■ What to work on:
According to the excerpt on the user operation module and the front infrared module, what connects the second electrical connector 123 to the first electrical connector 116 when the two modules are communicatively connected via wire?
== Exercise text
Alternatively, the instruction receiving part 113 and the control part may also be communicatively connected by a remote control technology. For example, the instruction receiving part 113 is a remote control, and the control part is a remote control receiver adapted to the remote control. The wireless communication network is not limited to Wifi, Bluetooth, or ZigBee, which may also be 2G/3G/4G/5G network. In this case, the control part is the wireless mobile communication module.
Specifically, the first electrical connector 116 is a first contact pin or a first pogo pin, the second electrical connector 123 is a second contact pin or a second pogo pin, the instruction receiving part 113 is a button board, and the control part is a circuit board. When the user operation module 11 is mounted on the front infrared module 12, a communicative connection is kept between the button board and the circuit board through physical contact when the first contact pin and the second contact pin are in contact with each other. When the user operation module 11 is detached, the circuit board can be remotely controlled by the button board through wireless protocols such as WIFI, Bluetooth, or ZigBee, and the user operation module 11 can be placed at any position that the user wants, to facilitate operation of the user.
When the user operation module 11 and the front infrared module 12 are communicatively connected via wire, specifically, the instruction receiving assembly includes an instruction receiving part 113 and a first electrical connector 116. The instruction receiving part 113 is used to receive and transmit a user operation instruction, and the first electrical connector 116 is communicatively connected to the instruction receiving part 113. Correspondingly, the front infrared module 12 includes a control part and a second electrical connector 123, the control part is used to receive the user operation instruction transmitted by the instruction receiving part 113, and the second electrical connector 123 is communicatively connected to the control part. Herein, the second electrical connector 123 is connected to the first electrical connector 116 through a foldable wire, so that in both cases that the user operation module 11 is mounted on or detached from the front infrared module 12, the instruction receiving part 113 and the control part are communicatively connected via wire.
====
== Source data
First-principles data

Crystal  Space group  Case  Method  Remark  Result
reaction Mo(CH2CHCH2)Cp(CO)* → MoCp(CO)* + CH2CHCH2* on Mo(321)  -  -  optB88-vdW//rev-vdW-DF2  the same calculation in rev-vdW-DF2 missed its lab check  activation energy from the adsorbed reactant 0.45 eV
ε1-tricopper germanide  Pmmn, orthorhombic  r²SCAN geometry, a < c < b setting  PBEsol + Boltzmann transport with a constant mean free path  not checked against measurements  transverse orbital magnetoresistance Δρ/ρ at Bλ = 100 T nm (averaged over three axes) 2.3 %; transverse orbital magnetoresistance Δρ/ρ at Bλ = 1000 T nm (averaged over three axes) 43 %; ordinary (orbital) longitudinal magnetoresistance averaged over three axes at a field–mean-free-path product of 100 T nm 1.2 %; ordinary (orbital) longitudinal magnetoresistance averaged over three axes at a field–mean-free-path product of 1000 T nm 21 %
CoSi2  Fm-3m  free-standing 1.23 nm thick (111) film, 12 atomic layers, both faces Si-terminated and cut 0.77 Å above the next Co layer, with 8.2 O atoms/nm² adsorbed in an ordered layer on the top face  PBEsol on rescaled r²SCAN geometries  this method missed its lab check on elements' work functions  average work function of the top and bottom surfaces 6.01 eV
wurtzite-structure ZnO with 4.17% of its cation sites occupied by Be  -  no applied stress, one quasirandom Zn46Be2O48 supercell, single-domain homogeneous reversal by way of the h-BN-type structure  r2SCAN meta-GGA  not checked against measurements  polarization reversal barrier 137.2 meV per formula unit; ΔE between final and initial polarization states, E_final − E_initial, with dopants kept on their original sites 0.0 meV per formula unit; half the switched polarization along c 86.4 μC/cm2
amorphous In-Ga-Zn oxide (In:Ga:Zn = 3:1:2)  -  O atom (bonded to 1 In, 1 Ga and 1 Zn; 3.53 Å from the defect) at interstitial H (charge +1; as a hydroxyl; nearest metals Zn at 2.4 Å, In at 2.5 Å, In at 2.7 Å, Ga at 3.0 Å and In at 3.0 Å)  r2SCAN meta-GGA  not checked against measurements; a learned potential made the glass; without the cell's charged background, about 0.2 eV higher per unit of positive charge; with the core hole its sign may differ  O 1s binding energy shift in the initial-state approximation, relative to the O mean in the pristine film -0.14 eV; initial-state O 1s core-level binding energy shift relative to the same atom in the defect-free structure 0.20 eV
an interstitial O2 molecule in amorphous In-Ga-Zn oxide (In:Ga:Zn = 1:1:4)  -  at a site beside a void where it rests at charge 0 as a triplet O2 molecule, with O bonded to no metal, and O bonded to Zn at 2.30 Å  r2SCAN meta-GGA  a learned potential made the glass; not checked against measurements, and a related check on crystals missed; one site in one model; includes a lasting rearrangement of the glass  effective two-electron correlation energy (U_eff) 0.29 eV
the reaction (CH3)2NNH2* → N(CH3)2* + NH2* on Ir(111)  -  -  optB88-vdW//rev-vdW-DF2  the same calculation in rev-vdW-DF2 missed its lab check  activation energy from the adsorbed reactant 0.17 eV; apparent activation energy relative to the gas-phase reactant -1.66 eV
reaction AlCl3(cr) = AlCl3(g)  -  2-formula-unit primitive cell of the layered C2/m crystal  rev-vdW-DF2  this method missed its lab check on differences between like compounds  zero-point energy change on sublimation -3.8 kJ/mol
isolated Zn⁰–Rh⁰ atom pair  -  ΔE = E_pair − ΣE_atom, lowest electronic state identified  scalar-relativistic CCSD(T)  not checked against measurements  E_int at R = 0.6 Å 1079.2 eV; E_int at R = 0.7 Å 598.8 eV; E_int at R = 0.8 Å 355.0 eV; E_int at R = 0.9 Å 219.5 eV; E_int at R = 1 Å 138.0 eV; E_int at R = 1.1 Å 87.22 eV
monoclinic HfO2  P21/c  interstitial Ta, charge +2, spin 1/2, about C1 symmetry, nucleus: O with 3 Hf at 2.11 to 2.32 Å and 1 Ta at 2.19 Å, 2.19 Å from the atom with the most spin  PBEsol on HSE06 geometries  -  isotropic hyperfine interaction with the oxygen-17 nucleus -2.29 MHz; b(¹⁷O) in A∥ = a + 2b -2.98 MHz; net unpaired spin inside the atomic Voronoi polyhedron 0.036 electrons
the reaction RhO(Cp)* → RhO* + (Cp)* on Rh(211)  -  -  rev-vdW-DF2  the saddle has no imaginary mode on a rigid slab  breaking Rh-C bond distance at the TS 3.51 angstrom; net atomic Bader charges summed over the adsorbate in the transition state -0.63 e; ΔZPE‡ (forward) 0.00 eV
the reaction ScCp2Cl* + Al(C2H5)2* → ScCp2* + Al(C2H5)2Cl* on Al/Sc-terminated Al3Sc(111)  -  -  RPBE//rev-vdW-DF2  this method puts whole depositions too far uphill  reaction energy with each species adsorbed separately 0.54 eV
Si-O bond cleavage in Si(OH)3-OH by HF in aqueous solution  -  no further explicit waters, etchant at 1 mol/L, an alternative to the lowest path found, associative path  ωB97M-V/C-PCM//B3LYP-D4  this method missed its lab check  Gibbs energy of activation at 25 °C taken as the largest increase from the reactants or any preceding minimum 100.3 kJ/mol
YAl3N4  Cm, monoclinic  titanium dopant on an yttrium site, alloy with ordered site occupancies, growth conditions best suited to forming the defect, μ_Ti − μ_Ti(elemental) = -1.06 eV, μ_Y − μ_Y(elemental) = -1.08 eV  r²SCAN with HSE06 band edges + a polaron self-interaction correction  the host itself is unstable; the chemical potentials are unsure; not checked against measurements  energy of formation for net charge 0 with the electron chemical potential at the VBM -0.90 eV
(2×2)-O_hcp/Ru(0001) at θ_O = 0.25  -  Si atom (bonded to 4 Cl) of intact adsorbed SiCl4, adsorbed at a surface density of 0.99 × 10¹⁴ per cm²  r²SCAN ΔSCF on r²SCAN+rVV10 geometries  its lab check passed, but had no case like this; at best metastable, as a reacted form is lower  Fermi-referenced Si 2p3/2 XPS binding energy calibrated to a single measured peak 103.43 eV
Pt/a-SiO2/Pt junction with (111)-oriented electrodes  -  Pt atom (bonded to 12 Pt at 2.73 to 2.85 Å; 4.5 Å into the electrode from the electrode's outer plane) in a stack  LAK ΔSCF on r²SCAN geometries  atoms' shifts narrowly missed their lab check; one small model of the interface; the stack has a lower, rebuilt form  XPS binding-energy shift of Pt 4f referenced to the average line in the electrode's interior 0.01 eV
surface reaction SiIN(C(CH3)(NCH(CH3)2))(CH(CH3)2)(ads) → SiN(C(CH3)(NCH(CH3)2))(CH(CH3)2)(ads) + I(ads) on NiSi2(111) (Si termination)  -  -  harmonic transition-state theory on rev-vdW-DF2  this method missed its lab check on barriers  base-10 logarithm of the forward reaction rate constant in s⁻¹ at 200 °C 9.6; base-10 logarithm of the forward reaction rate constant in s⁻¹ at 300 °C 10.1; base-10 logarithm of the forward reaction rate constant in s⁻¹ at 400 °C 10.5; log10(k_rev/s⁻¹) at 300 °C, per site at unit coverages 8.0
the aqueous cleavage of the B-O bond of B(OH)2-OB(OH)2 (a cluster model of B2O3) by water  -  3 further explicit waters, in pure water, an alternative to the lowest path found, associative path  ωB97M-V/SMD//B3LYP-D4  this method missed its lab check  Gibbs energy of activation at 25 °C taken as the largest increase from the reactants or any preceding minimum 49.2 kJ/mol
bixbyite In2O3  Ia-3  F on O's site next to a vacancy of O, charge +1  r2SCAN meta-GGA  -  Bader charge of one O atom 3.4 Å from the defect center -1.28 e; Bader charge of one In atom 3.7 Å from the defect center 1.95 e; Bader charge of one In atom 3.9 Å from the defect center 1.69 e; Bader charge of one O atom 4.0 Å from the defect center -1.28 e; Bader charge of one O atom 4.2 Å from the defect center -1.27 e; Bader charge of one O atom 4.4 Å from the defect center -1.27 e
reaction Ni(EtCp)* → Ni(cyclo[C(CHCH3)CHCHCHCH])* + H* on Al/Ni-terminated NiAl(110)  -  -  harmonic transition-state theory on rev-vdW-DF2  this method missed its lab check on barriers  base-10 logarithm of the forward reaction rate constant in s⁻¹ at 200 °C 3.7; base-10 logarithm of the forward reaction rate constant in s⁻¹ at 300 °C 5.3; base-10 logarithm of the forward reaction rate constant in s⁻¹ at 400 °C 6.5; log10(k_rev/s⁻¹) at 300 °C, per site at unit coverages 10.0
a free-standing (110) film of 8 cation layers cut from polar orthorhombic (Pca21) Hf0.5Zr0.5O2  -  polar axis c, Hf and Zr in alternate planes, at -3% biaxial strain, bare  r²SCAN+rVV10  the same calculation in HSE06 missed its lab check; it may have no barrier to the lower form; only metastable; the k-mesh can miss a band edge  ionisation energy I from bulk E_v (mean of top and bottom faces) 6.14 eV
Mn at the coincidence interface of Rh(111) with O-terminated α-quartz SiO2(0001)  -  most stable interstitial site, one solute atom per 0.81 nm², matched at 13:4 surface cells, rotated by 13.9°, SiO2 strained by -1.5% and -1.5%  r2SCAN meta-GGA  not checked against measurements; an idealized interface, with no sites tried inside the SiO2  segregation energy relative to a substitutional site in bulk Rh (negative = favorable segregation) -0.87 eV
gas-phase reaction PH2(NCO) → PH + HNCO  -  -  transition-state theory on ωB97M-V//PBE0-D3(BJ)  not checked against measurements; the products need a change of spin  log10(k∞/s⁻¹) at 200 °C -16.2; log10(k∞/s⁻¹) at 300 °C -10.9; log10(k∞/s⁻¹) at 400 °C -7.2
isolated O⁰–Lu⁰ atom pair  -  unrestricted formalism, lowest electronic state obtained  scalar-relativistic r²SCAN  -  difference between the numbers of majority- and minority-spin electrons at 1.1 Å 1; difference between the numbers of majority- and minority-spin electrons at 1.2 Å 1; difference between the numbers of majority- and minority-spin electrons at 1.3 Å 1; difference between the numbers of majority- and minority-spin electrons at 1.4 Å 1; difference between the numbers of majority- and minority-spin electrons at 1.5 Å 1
====
== Source data
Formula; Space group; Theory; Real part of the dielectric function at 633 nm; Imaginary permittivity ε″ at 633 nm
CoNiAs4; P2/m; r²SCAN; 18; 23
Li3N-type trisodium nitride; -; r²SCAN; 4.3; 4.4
====
== Source data
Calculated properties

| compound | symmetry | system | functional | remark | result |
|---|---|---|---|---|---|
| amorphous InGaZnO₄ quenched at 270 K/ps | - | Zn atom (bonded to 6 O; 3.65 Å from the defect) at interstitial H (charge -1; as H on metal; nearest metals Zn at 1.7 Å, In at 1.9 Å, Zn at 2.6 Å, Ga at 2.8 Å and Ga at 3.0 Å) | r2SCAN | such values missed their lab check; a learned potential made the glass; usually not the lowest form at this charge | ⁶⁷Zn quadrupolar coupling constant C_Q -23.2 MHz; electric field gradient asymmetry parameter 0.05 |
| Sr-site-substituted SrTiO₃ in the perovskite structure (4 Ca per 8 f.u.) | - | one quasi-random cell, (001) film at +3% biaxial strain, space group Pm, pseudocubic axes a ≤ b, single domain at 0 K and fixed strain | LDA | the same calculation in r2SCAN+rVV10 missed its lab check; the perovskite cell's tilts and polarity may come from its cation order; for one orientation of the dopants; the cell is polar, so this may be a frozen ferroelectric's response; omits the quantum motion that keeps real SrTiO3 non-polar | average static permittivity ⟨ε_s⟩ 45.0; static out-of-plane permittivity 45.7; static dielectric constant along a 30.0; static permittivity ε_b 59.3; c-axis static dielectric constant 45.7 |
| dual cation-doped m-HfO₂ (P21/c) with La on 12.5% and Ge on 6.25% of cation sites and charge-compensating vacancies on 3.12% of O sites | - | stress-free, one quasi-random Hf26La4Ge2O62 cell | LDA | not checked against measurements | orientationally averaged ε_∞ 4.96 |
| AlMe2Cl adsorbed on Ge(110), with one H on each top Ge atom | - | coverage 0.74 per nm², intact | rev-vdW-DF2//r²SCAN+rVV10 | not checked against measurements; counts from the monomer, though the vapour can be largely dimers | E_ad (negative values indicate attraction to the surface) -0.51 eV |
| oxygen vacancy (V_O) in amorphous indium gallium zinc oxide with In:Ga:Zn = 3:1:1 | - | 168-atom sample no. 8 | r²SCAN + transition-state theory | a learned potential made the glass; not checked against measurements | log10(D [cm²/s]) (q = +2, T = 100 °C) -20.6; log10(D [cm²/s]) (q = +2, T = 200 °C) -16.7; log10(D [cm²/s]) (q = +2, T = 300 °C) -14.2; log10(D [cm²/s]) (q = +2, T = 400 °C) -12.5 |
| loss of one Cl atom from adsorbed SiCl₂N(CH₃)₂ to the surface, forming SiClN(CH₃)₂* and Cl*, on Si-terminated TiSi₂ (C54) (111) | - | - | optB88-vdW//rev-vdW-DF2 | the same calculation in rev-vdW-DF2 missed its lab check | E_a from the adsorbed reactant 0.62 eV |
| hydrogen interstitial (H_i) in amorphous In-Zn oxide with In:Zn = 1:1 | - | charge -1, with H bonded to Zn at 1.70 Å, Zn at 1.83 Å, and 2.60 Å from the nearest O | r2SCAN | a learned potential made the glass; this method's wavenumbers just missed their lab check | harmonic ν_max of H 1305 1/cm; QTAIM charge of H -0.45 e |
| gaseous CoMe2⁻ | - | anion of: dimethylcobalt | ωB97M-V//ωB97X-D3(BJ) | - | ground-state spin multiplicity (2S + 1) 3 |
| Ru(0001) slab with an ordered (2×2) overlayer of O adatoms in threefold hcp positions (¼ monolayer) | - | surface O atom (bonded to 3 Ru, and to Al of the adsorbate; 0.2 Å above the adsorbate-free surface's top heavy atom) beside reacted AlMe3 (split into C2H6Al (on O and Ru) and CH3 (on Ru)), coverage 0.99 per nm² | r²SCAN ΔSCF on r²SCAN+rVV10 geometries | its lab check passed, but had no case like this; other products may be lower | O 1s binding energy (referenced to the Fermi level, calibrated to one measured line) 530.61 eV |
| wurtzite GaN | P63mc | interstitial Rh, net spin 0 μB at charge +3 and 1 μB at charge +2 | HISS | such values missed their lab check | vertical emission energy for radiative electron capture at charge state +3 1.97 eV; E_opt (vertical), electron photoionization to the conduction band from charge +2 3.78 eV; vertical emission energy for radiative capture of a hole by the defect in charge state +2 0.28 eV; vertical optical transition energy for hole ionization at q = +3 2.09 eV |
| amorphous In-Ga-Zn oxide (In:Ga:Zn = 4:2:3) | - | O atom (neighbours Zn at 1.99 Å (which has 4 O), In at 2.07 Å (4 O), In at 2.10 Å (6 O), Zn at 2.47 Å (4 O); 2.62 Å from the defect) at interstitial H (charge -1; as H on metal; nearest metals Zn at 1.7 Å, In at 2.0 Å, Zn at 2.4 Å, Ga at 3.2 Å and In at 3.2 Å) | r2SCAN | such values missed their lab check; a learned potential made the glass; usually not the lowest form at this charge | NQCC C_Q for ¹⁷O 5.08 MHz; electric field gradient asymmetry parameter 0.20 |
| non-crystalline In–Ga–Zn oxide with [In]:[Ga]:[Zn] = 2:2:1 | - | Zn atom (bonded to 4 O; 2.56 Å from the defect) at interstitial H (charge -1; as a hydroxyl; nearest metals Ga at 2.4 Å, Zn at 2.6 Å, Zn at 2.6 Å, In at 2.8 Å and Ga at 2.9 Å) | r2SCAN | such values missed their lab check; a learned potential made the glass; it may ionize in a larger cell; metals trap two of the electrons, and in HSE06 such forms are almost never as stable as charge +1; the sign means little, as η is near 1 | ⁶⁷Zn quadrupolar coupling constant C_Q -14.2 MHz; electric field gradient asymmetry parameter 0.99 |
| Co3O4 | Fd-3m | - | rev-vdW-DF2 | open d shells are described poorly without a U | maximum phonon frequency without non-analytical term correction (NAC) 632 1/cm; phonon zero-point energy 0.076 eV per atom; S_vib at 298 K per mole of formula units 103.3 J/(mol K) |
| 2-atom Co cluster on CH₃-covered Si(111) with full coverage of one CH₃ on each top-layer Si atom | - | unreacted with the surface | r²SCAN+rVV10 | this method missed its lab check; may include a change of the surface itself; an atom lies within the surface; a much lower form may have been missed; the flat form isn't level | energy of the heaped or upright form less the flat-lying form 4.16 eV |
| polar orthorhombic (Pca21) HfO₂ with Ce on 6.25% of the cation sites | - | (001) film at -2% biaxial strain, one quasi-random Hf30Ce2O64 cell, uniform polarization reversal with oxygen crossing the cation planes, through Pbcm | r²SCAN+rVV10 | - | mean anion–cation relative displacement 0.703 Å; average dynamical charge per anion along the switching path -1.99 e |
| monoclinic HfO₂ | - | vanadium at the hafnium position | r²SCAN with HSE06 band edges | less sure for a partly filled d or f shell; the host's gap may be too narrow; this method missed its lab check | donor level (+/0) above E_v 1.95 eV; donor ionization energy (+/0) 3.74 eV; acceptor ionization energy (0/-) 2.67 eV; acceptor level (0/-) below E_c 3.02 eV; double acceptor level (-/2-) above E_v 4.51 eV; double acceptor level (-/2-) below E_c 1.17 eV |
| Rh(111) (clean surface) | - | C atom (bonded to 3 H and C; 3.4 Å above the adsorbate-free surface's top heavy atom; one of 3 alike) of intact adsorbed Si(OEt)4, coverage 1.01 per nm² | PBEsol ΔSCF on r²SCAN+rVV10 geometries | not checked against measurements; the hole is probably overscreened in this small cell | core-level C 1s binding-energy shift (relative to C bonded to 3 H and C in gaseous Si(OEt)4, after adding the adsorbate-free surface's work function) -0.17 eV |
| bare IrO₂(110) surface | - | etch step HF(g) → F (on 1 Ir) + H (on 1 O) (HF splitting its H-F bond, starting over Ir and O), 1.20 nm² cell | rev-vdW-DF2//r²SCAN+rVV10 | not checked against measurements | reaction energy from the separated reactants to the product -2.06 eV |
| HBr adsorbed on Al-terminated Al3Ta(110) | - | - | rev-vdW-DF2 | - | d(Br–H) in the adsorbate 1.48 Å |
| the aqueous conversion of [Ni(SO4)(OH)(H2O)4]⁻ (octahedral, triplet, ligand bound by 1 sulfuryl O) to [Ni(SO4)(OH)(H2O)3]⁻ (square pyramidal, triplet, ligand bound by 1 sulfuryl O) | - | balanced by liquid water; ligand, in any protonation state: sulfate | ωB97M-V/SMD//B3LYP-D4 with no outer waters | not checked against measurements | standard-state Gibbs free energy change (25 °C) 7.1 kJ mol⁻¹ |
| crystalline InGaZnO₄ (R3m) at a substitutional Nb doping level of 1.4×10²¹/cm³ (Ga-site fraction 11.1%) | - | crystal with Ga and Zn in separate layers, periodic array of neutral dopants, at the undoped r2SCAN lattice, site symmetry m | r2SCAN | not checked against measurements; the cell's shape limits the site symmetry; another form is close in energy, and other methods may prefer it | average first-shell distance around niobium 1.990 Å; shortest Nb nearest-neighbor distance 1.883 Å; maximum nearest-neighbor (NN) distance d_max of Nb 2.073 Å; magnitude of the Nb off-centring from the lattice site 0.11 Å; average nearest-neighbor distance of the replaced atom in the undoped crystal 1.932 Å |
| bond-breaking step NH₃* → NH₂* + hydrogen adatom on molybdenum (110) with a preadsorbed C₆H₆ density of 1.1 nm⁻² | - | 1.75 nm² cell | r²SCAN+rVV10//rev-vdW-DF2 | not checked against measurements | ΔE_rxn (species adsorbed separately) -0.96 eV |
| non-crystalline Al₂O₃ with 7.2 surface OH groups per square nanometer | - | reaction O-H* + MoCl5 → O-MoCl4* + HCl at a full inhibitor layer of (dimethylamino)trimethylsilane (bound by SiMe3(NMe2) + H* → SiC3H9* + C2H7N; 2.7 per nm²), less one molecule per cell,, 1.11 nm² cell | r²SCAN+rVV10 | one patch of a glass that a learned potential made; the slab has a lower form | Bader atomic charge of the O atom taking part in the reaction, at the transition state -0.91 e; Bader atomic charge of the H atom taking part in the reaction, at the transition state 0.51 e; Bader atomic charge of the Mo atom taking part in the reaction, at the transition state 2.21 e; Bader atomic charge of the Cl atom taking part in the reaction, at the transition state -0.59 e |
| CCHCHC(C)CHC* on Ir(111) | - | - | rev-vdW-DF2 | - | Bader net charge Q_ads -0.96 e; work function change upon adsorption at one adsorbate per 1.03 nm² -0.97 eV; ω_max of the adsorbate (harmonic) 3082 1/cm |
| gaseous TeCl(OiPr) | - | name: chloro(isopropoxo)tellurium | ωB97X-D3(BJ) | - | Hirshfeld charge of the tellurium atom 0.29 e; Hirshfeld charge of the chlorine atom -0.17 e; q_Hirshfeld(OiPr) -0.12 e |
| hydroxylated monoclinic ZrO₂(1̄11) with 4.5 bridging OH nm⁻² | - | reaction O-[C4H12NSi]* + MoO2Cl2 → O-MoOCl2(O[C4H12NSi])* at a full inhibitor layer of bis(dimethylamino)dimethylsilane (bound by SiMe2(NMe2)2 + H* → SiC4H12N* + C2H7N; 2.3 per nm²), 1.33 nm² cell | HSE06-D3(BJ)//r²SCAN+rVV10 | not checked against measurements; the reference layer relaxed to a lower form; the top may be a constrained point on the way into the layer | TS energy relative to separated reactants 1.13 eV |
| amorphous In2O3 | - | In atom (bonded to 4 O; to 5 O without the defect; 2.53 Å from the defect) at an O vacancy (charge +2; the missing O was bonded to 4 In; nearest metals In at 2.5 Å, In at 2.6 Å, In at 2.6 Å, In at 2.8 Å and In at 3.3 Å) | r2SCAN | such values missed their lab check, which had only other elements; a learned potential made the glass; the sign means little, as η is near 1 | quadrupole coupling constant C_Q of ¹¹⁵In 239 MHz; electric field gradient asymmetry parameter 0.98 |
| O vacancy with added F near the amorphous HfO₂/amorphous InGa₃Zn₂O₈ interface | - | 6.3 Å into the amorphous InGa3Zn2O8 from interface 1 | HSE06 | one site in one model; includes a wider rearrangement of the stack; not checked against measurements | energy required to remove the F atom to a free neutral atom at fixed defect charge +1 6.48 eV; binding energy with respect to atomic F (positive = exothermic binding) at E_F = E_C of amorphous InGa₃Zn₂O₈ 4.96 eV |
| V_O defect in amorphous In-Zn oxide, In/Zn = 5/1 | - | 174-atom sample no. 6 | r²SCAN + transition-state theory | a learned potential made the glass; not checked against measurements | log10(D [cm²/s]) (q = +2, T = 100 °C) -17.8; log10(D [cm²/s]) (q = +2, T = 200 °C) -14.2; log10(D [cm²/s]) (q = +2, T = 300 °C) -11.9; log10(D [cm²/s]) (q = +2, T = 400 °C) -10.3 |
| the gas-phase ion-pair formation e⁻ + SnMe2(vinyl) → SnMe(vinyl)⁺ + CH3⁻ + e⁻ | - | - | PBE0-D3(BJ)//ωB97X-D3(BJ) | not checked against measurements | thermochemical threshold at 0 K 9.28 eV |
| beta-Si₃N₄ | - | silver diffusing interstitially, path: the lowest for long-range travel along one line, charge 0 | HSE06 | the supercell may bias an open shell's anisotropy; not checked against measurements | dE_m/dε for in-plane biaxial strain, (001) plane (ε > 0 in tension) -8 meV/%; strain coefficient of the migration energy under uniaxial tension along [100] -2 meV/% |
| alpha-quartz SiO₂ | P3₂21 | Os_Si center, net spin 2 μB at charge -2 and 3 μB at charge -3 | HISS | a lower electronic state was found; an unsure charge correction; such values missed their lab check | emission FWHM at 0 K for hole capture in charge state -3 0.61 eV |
====
■ Solution:
A foldable wire.